Chief executive Lord Wolfson, a prominent Brexit supporter, said 2018 will see an end to price rises, with the group predicting stable prices from next autumn.

He was speaking as the fashion group hiked its sales and profit guidance as it said trading had turned a corner after a difficult start to its half year, although pre-tax profits still fell 9.5% to £309.4 million for the six months to the end of July.

Shares in the group surged by 13% on the upbeat outlook, with improved trading in the second quarter suggesting efforts to overhaul its directory arm and clothing ranges are paying off.

But the group’s more cheery outlook is at odds with retail rival John Lewis, which warned over falling consumer demand and cost increases linked to the Brexit-hit pound as it also reported half-year results yesterday.

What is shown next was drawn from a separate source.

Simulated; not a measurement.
{"material": "amorphous Be₀.₇Hf₀.₃O₁.₃ on GaN", "family": "amorphous insulators on GaN and silicon carbide", "design": {"channel": "GaN", "host": "Be", "guest": "Hf", "share": 0.3, "nitrogen": 0}, "what": "one periodic stack of amorphous Be₀.₇Hf₀.₃O₁.₃ and GaN(0001), with two interfaces", "formula": "Be40Ga120Hf17H18N120O83", "method": "Quenched from the melt with the learned potential PET-MAD, and partly relaxed in r²SCAN with the channel's inner planes held. The barriers use this stack's line-up, HSE06 edges for the channel, and dielectric-dependent PBE0 edges for the vibrating glass. The channel is two mirrored halves, whose backs are capped with hydrogen and face each other across a gap.", "check_against_measurements": {"summary": "Barriers for holes were compared with 18 photoemission values from three groups, mostly of simple oxides on GaN. A change of insulator within one group's values was 0.63 eV off, against 1.03 eV for predicting no change, but among the metal oxides alone it was hardly better than predicting no change. Barriers for electrons failed the same check (1.6 eV off, no better than no change), and oxynitrides, the interface's own dipole and the other properties are unchecked.", "properties": {"barrier for holes": {"bar": "missed, with an error in a change of 0.63 eV, where 0.5 was allowed and predicting no change gives 1.03", "least_change_taken_as_resolved": "0.65 eV"}}, "failed": {"barrier for electrons": "an error in a change of 1.63 eV, against a bar of 0.50 and 1.60 for predicting no change"}}, "known_limit": "Against 12 measured cases on GaN and SiC, ten of this method's conduction edges were within about 0.8 eV, as often high as low. MgO's was about 3 eV too low, and that of an oxide of Al and Ti 1.5 eV too high. So a change in the barrier for electrons between insulators was no better than predicting none.", "caveats": ["By our own rule, a cell is partly crystallised if its cations' strongest Bragg peak is over half a perfect crystal's. Glassy ones have 0.15 to 0.4 of it, and some lie between.", "The hybrid's gaps of these glasses can miss those of real films by about 2 eV either way. Silica's is 9.9 eV against a measured 8.9 (Afanas'ev and Stesmans, 2000), and MgO's barriers on GaN are 2.3 eV for holes and 0.1 for electrons, against a measured 1.2 and 2.8 (Supardan and colleagues, 2019)."], "quench_ps": 13.8, "partly_crystallised": false, "strongest_bragg_peak_of_the_cations": 0.125, "barriers_ev": {"electrons": 2.397, "holes": 1.561}, "r2scan_gap_at_one_k_point_ev": 2.314, "largest_force_left_ev_angstrom": 0.115, "structure_from_learned_potential": {"lattice_angstrom": [[9.567, 5.524, 0.0], [-9.567, 5.524, 0.0], [0.0, 0.0, 45.075]], "sites_fractional": [["Ga", 0.0141, 0.5074, 0.6213], ["Ga", 0.1614, 0.8313, 0.6254], ["Ga", 0.0161, 0.0107, 0.625], ["Ga", 0.1775, 0.3413, 0.6213], ["Ga", 0.3473, 0.6772, 0.6222], ["Ga", 0.3406, 0.163, 0.6228], ["Ga", 0.501, 0.4992, 0.621], ["Ga", 0.6737, 0.8367, 0.6228], ["Ga", 0.502, 0.9989, 0.6203], ["Ga", 0.6742, 0.3338, 0.6208], ["Ga", 0.8312, 0.6657, 0.622], ["Ga", 0.8417, 0.1731, 0.624], ["N", 0.1775, 0.6752, 0.6086], ["N", 0.3303, 0.9933, 0.608], ["N", 0.1788, 0.1747, 0.6083], ["N", 0.3411, 0.5083, 0.6072], ["N", 0.5106, 0.8383, 0.6069], ["N", 0.5057, 0.3319, 0.6076], ["N", 0.6668, 0.6681, 0.6077], ["N", 0.8443, 0.0064, 0.6106], ["N", 0.6731, 0.1674, 0.6084], ["N", 0.8429, 0.5035, 0.6082], ["N", 0.9981, 0.8352, 0.6092], ["N", 0.0079, 0.3373, 0.6082], ["Ga", 0.1687, 0.669, 0.5652], ["Ga", 0.3319, 0.9984, 0.565], ["Ga", 0.1681, 0.1674, 0.5651], ["Ga", 0.3343, 0.5014, 0.5643], ["Ga", 0.5012, 0.8334, 0.5643], ["Ga", 0.5, 0.3325, 0.5646], ["Ga", 0.6665, 0.6672, 0.5646], ["Ga", 0.8354, 0.0011, 0.566], ["Ga", 0.6678, 0.1667, 0.5648], ["Ga", 0.8349, 0.5009, 0.5647], ["Ga", 0.0002, 0.834, 0.5657], ["Ga", 0.0009, 0.3336, 0.5648], ["N", 0.0, 0.5, 0.5506], ["N", 0.1667, 0.8333, 0.5506], ["N", 0.0, 0.0, 0.5506], ["N", 0.1667, 0.3333, 0.5506], ["N", 0.3333, 0.6667, 0.5506], ["N", 0.3333, 0.1667, 0.5506], ["N", 0.5, 0.5, 0.5506], ["N", 0.6667, 0.8333, 0.5506], ["N", 0.5, 0.0, 0.5506], ["N", 0.6667, 0.3333, 0.5506], ["N", 0.8333, 0.6667, 0.5506], ["N", 0.8333, 0.1667, 0.5506], ["Ga", 0.0, 0.5, 0.5072], ["Ga", 0.1667, 0.8333, 0.5072], ["Ga", 0.0, 0.0, 0.5072], ["Ga", 0.1667, 0.3333, 0.5072], ["Ga", 0.3333, 0.6667, 0.5072], ["Ga", 0.3333, 0.1667, 0.5072], ["Ga", 0.5, 0.5, 0.5072], ["Ga", 0.6667, 0.8333, 0.5072], ["Ga", 0.5, 0.0, 0.5072], ["Ga", 0.6667, 0.3333, 0.5072], ["Ga", 0.8333, 0.6667, 0.5072], ["Ga", 0.8333, 0.1667, 0.5072], ["N", 0.1667, 0.6667, 0.493], ["N", 0.3333, 1.0, 0.493], ["N", 0.1667, 0.1667, 0.493], ["N", 0.3333, 0.5, 0.493], ["N", 0.5, 0.8333, 0.493], ["N", 0.5, 0.3333, 0.493], ["N", 0.6667, 0.6667, 0.493], ["N", 0.8333, 1.0, 0.493], ["N", 0.6667, 0.1667, 0.493], ["N", 0.8333, 0.5, 0.493], ["N", 0.0, 0.8333, 0.493], ["N", 1.0, 0.3333, 0.493], ["Ga", 0.1667, 0.6667, 0.4496], ["Ga", 0.3333, 1.0, 0.4496], ["Ga", 0.1667, 0.1667, 0.4496], ["Ga", 0.3333, 0.5, 0.4496], ["Ga", 0.5, 0.8333, 0.4496], ["Ga", 0.5, 0.3333, 0.4496], ["Ga", 0.6667, 0.6667, 0.4496], ["Ga", 0.8333, 1.0, 0.4496], ["Ga", 0.6667, 0.1667, 0.4496], ["Ga", 0.8333, 0.5, 0.4496], ["Ga", 0.0, 0.8333, 0.4496], ["Ga", 1.0, 0.3333, 0.4496], ["N", 0.0, 0.5, 0.4354], ["N", 0.1667, 0.8333, 0.4354], ["N", 0.0, 0.0, 0.4354], ["N", 0.1667, 0.3333, 0.4354], ["N", 0.3333, 0.6667, 0.4354], ["N", 0.3333, 0.1667, 0.4354], ["N", 0.5, 0.5, 0.4354], ["N", 0.6667, 0.8333, 0.4354], ["N", 0.5, 0.0, 0.4354], ["N", 0.6667, 0.3333, 0.4354], ["N", 0.8333, 0.6667, 0.4354], ["N", 0.8333, 0.1667, 0.4354], ["Ga", 0.0, 0.5, 0.392], ["Ga", 0.1667, 0.8333, 0.392], ["Ga", 0.0, 0.0, 0.392], ["Ga", 0.1667, 0.3333, 0.392], ["Ga", 0.3333, 0.6667, 0.392], ["Ga", 0.3333, 0.1667, 0.392], ["Ga", 0.5, 0.5, 0.392], ["Ga", 0.6667, 0.8333, 0.392], ["Ga", 0.5, 0.0, 0.392], ["Ga", 0.6667, 0.3333, 0.392], ["Ga", 0.8333, 0.6667, 0.392], ["Ga", 0.8333, 0.1667, 0.392], ["N", 0.1667, 0.6667, 0.3778], ["N", 0.3333, 1.0, 0.3778], ["N", 0.1667, 0.1667, 0.3778], ["N", 0.3333, 0.5, 0.3778], ["N", 0.5, 0.8333, 0.3778], ["N", 0.5, 0.3333, 0.3778], ["N", 0.6667, 0.6667, 0.3778], ["N", 0.8333, 1.0, 0.3778], ["N", 0.6667, 0.1667, 0.3778], ["N", 0.8333, 0.5, 0.3778], ["N", 0.0, 0.8333, 0.3778], ["N", 1.0, 0.3333, 0.3778], ["H", 0.3333, 1.0, 0.3552], ["H", 0.1667, 0.1667, 0.3552], ["H", 0.3333, 0.5, 0.3552], ["H", 0.5, 0.8333, 0.3552], ["H", 0.6667, 0.6667, 0.3552], ["H", 0.6667, 0.1667, 0.3552], ["H", 0.8333, 0.5, 0.3552], ["H", 0.0, 0.8333, 0.3552], ["H", 1.0, 0.3333, 0.3552], ["Ga", 0.9912, 0.4895, 0.9989], ["Ga", 0.161, 0.8317, 0.0012], ["Ga", 0.9948, 0.9941, 0.0048], ["Ga", 0.1661, 0.331, 0.0017], ["Ga", 0.3283, 0.666, 0.9983], ["Ga", 0.3251, 0.1603, 0.9991], ["Ga", 0.4966, 0.4951, 0.0017], ["Ga", 0.6677, 0.8328, 0.997], ["Ga", 0.4947, 0.0018, 0.9965], ["Ga", 0.6604, 0.3283, 0.9996], ["Ga", 0.836, 0.6658, 0.0007], ["Ga", 0.8385, 0.1605, 0.0042], ["N", 0.1587, 0.6603, 0.0125], ["N", 0.3319, 0.9981, 0.0144], ["N", 0.1635, 0.1638, 0.0155], ["N", 0.3332, 0.5026, 0.0146], ["N", 0.4985, 0.8349, 0.0108], ["N", 0.4939, 0.3256, 0.0142], ["N", 0.6661, 0.6654, 0.0128], ["N", 0.8251, 0.9896, 0.0169], ["N", 0.6664, 0.1635, 0.0121], ["N", 0.8272, 0.4932, 0.0137], ["N", 0.9966, 0.8275, 0.0171], ["N", 0.0025, 0.3351, 0.0158], ["Ga", 0.1656, 0.6655, 0.0568], ["Ga", 0.3336, 0.0001, 0.0573], ["Ga", 0.1672, 0.1668, 0.0582], ["Ga", 0.3335, 0.501, 0.0577], ["Ga", 0.5003, 0.8341, 0.0559], ["Ga", 0.4989, 0.3319, 0.0576], ["Ga", 0.6674, 0.6678, 0.0569], ["Ga", 0.8316, 0.9977, 0.059], ["Ga", 0.6655, 0.1658, 0.0569], ["Ga", 0.8329, 0.4992, 0.0573], ["Ga", 0.9999, 0.8321, 0.059], ["Ga", 0.0013, 0.3348, 0.0584], ["N", 0.0, 0.5, 0.0718], ["N", 0.1667, 0.8333, 0.0718], ["N", 0.0, 0.0, 0.0718], ["N", 0.1667, 0.3333, 0.0718], ["N", 0.3333, 0.6667, 0.0718], ["N", 0.3333, 0.1667, 0.0718], ["N", 0.5, 0.5, 0.0718], ["N", 0.6667, 0.8333, 0.0718], ["N", 0.5, 0.0, 0.0718], ["N", 0.6667, 0.3333, 0.0718], ["N", 0.8333, 0.6667, 0.0718], ["N", 0.8333, 0.1667, 0.0718], ["Ga", 0.0, 0.5, 0.1152], ["Ga", 0.1667, 0.8333, 0.1152], ["Ga", 0.0, 0.0, 0.1152], ["Ga", 0.1667, 0.3333, 0.1152], ["Ga", 0.3333, 0.6667, 0.1152], ["Ga", 0.3333, 0.1667, 0.1152], ["Ga", 0.5, 0.5, 0.1152], ["Ga", 0.6667, 0.8333, 0.1152], ["Ga", 0.5, 0.0, 0.1152], ["Ga", 0.6667, 0.3333, 0.1152], ["Ga", 0.8333, 0.6667, 0.1152], ["Ga", 0.8333, 0.1667, 0.1152], ["N", 0.1667, 0.6667, 0.1294], ["N", 0.3333, 1.0, 0.1294], ["N", 0.1667, 0.1667, 0.1294], ["N", 0.3333, 0.5, 0.1294], ["N", 0.5, 0.8333, 0.1294], ["N", 0.5, 0.3333, 0.1294], ["N", 0.6667, 0.6667, 0.1294], ["N", 0.8333, 1.0, 0.1294], ["N", 0.6667, 0.1667, 0.1294], ["N", 0.8333, 0.5, 0.1294], ["N", 0.0, 0.8333, 0.1294], ["N", 1.0, 0.3333, 0.1294], ["Ga", 0.1667, 0.6667, 0.1729], ["Ga", 0.3333, 1.0, 0.1729], ["Ga", 0.1667, 0.1667, 0.1729], ["Ga", 0.3333, 0.5, 0.1729], ["Ga", 0.5, 0.8333, 0.1729], ["Ga", 0.5, 0.3333, 0.1729], ["Ga", 0.6667, 0.6667, 0.1729], ["Ga", 0.8333, 1.0, 0.1729], ["Ga", 0.6667, 0.1667, 0.1729], ["Ga", 0.8333, 0.5, 0.1729], ["Ga", 0.0, 0.8333, 0.1729], ["Ga", 1.0, 0.3333, 0.1729], ["N", 0.0, 0.5, 0.1871], ["N", 0.1667, 0.8333, 0.1871], ["N", 0.0, 0.0, 0.1871], ["N", 0.1667, 0.3333, 0.1871], ["N", 0.3333, 0.6667, 0.1871], ["N", 0.3333, 0.1667, 0.1871], ["N", 0.5, 0.5, 0.1871], ["N", 0.6667, 0.8333, 0.1871], ["N", 0.5, 0.0, 0.1871], ["N", 0.6667, 0.3333, 0.1871], ["N", 0.8333, 0.6667, 0.1871], ["N", 0.8333, 0.1667, 0.1871], ["Ga", 0.0, 0.5, 0.2305], ["Ga", 0.1667, 0.8333, 0.2305], ["Ga", 0.0, 0.0, 0.2305], ["Ga", 0.1667, 0.3333, 0.2305], ["Ga", 0.3333, 0.6667, 0.2305], ["Ga", 0.3333, 0.1667, 0.2305], ["Ga", 0.5, 0.5, 0.2305], ["Ga", 0.6667, 0.8333, 0.2305], ["Ga", 0.5, 0.0, 0.2305], ["Ga", 0.6667, 0.3333, 0.2305], ["Ga", 0.8333, 0.6667, 0.2305], ["Ga", 0.8333, 0.1667, 0.2305], ["N", 0.1667, 0.6667, 0.2447], ["N", 0.3333, 1.0, 0.2447], ["N", 0.1667, 0.1667, 0.2447], ["N", 0.3333, 0.5, 0.2447], ["N", 0.5, 0.8333, 0.2447], ["N", 0.5, 0.3333, 0.2447], ["N", 0.6667, 0.6667, 0.2447], ["N", 0.8333, 1.0, 0.2447], ["N", 0.6667, 0.1667, 0.2447], ["N", 0.8333, 0.5, 0.2447], ["N", 0.0, 0.8333, 0.2447], ["N", 1.0, 0.3333, 0.2447], ["H", 0.3333, 1.0, 0.2673], ["H", 0.1667, 0.1667, 0.2673], ["H", 0.3333, 0.5, 0.2673], ["H", 0.5, 0.8333, 0.2673], ["H", 0.6667, 0.6667, 0.2673], ["H", 0.6667, 0.1667, 0.2673], ["H", 0.8333, 0.5, 0.2673], ["H", 0.0, 0.8333, 0.2673], ["H", 1.0, 0.3333, 0.2673], ["Hf", 0.56, 0.7253, 0.8306], ["Be", 0.1904, 0.2145, 0.8931], ["O", 0.667, 0.6804, 0.8635], ["O", 0.1147, 0.4993, 0.7566], ["Be", 0.9092, 0.2734, 0.9477], ["Be", 0.0902, 0.481, 0.7901], ["O", 0.1652, 0.9862, 0.7082], ["Hf", 0.7788, 0.972, 0.7919], ["O", 0.8969, 0.8176, 0.696], ["Be", 0.4776, 0.4185, 0.7878], ["O", 0.6969, 0.8591, 0.9558], ["Hf", 0.4189, 0.106, 0.8047], ["O", 0.0024, 0.4559, 0.8525], ["O", 0.166, 0.4217, 0.8115], ["O", 0.8929, 0.0754, 0.7094], ["O", 0.4415, 0.0544, 0.7113], ["Be", 0.6081, 0.8986, 0.8847], ["Be", 0.9374, 0.1128, 0.743], ["Hf", 0.9847, 0.2784, 0.8352], ["O", 0.8025, 0.1323, 0.7591], ["O", 0.5888, 0.9202, 0.7095], ["O", 0.4275, 0.4143, 0.756], ["O", 0.0367, 0.8725, 0.801], ["Be", 0.8148, 0.2435, 0.8938], ["Be", 0.2866, 0.9901, 0.9475], ["O", 0.6592, 0.848, 0.6636], ["Be", 0.3149, 0.5271, 0.821], ["Hf", 0.3416, 0.5077, 0.9368], ["O", 0.7664, 0.8069, 0.8139], ["O", 0.0949, 0.1556, 0.9207], ["O", 0.4664, 0.0404, 0.9562], ["O", 0.7601, 0.6156, 0.6606], ["O", 0.9793, 0.96, 0.9654], ["Be", 0.2677, 0.4377, 0.8757], ["Be", 0.9534, 0.2064, 0.69], ["Hf", 0.1042, 0.0806, 0.7835], ["Hf", 0.5415, 0.5024, 0.8845], ["O", 0.2066, 0.7826, 0.8622], ["O", 0.7346, 0.2794, 0.7201], ["Hf", 0.8945, 0.0228, 0.9333], ["O", 0.4963, 0.4817, 0.9607], ["Be", 0.448, 0.9946, 0.9111], ["Be", 0.1881, 0.6594, 0.7462], ["Hf", 0.2256, 0.5419, 0.6874], ["Be", 0.1994, 0.1735, 0.847], ["O", 0.3378, 0.3682, 0.9015], ["O", 0.8061, 0.1824, 0.8634], ["O", 0.3503,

The group saw pre-tax profits for the six months to the end of July plummet 53.3% to £26.6m.

John Lewis chairman Sir Charlie Mayfield cautioned the group expects “the headwinds that have dampened consumer demand and put pressure on margins to continue into next year”.

Meanwhile, supermarke­t group Morrisons reported a 39.9% increase to £200m in pretax profits for the half year to July 30.

Turnover in the period grew 4.8% to £8.42 billion .

Group chief executive David Potts, who is overseeing a turnaround of the business, said: “A new Morrisons is beginning to take shape.”